The attempt at preparing an outcome budget to monitor public expenditure is by itself laudable even though the first ever attempt might have fallen short of expectations. India joins a list of select countries, which have institutionalised a mechanism to measure the development outcomes of all government programmes. When properly structured, the outcome budget can become an important tool in the management of public finance, ensuring cost effectiveness of outlays while simultaneously ensuring that the money spent is accounted for. As it would indicate expenditure incurred on specific projects along with the physical progress achieved during the year, the document will serve as a reference point for the next year's budget. A pre-requisite to the exercise is transparency in government finances. Earlier this year, the Government decided to place in the public domain relevant information on spending by the Central Ministries so that those who have a stake as well as public-spirited citizens can scrutinise how the money is spent. The outcome budget takes the process further: in what is termed as a pre-expenditure process, it will set targets to be achieved along with timetables for each project or programme. That way financial outlays are expressed in terms of physical targets that can be more meaningfully monitored.
----------------
TASKS TO COMPLETE:
1. According to the text on the outcome budget, what is a pre-requisite to the exercise?
2. List every hyphenated word in the text on the outcome budget, in order of appearance.

DATA BELOW:
----------------
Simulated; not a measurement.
{"formula": "TaVW6", "space_group": "P4/mmm", "property": "optical response and colour of a metal", "method": {"name": "r²SCAN", "program": "dft", "known_error": "In our tests on 21 metals, its reflectance near 633 nm missed the measured one by 4 percentage points in the median, but by 19 to 28 in copper, TiN and AuAl₂, and in an earlier test by 38 in VN."}, "notes": ["The spectrum is that of independent particles, without local fields or spin–orbit coupling. The free electrons' damping isn't calculated, but taken as 0.1 eV. The transitions between bands are smeared by 0.1 eV, and their lifetimes, which would smooth peaks and dips, are left out.", "A reflectance is a flat surface's at normal incidence, and the colour is that of its mirror reflection in daylight. They and ε are means over polarisations. The film is free-standing and has that mean ε, and the sunlight is AM1.5G. The sphere is far smaller than the wavelength, and a value for a range is a mean over photon energy.", "The lowest plasmon is taken as the first energy at which ε₁ rises through zero with an ε₂ under 2, or under 5 if that zero is sharp. The strongest peak of energy loss can lie far higher. Over 8 eV ε₁ often grazes zero, so the plasmon can be many eV wide, and another zero could have counted. Its energy hasn't been tested against measurement."], "values": {"unscreened_plasma_energy_of_free_electrons_eV": 6.82, "polarisation_of_plasmon_and_onset": "none, as they are those of the mean ε", "lowest_plasmon_eV": 15.71, "interband_onset_eV": null, "reflectance_percent": {"450 nm": 53, "550 nm": 54, "633 nm": 58, "650 nm": 59}, "permittivity_at_633_nm": {"ε1": -1.7, "ε2": 24}, "interband_ε2": {"0.5 eV": 32, "0.75 eV": 31, "1 eV": 31, "1.25 eV": 32, "1.5 eV": 30, "2 eV": 23, "3 eV": 20, "5 eV": 20}, "plasmonic_quality_−ε1/ε2_at_633_nm": 0.07, "colour_CIELAB": {"L*": 79, "a*": 2, "b*": 2, "C*": 3}, "sunlight_absorbed_by_an_opaque_piece_percent": 37, "daylight_through_a_10_nm_film_percent": 20, "width_of_hyperbolic_range_eV": 0.0, "absorption_of_a_small_sphere_in_water_um2_per_um3": {"400 to 700 nm": 12, "700 to 1350 nm": 4.4}, "mean_interband_ε2_from_800_to_2500_nm": 31}, "structure": {"cell": {"a": 4.467, "c": 6.325}, "sites": [["Ta", "1a", 0, 0, 0], ["V", "1d", 0.5, 0.5, 0.5], ["W", "1b", 0, 0, 0.5], ["W", "1c", 0.5, 0.5, 0], ["W", "4i", 0, 0.5, 0.2548]], "relaxed_in": "r²SCAN", "starting_structure": "a calculated one from the Open Quantum Materials Database"}, "ground_state": {"method": "r²SCAN", "program": "dft", "energy_above_hull_meV_per_atom": 14, "magnetic_order": "none"}, "notes_on_the_results": {"notes": ["The free electrons' plasma energy is 6.82 eV (6.8 across c and 6.9 along c). The mean ε₁ first rises through zero at 2.11 eV, but with an ε₂ of 22 that is too damped to count as a plasmon. The lowest zero that is sharp, or has little loss, is the plasmon at 15.71 eV.", "Up to 8 eV, the mean ε₂ of the transitions between bands has a local peak of 22 at 5.4 eV. It is already over 1 at 0.3 eV, the lowest energy that is looked at, so no onset is given. A clear window, in which it stays under 1 just above the plasmon, is looked for only where the plasmon lies under 5 eV.", "The absorption of a small sphere of it in water has no strong, clear peak between 0.5 and 5 eV, but rises to 26 μm² per μm³ by 5 eV. The sphere's plasmon needs ε₁ near −3.5 and a small ε₂.", "From 5.01 eV to 5.09 eV, ε₁ is negative for one polarisation and positive for another. But to count as hyperbolic it has to be larger in size than ε₂ in both, and no such range is 0.05 eV wide. Within that stretch it comes nearest at 5.04 eV, where ε is 0.17 + 20i across c and −0.23 + 20i along c."]}, "run_times": {"this_property": ["r²SCAN single point with independent-particle optics (8 atoms, 490 k-points, 245-point k-mesh for the optics, 135 bands, k·p interpolation between the k-points): 81 s on 4 vCPUs (AMD EPYC)."]}}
----------------
SOLVED TASKS:
1. Transparency in government finances.

2. pre-requisite, public-spirited, pre-expenditure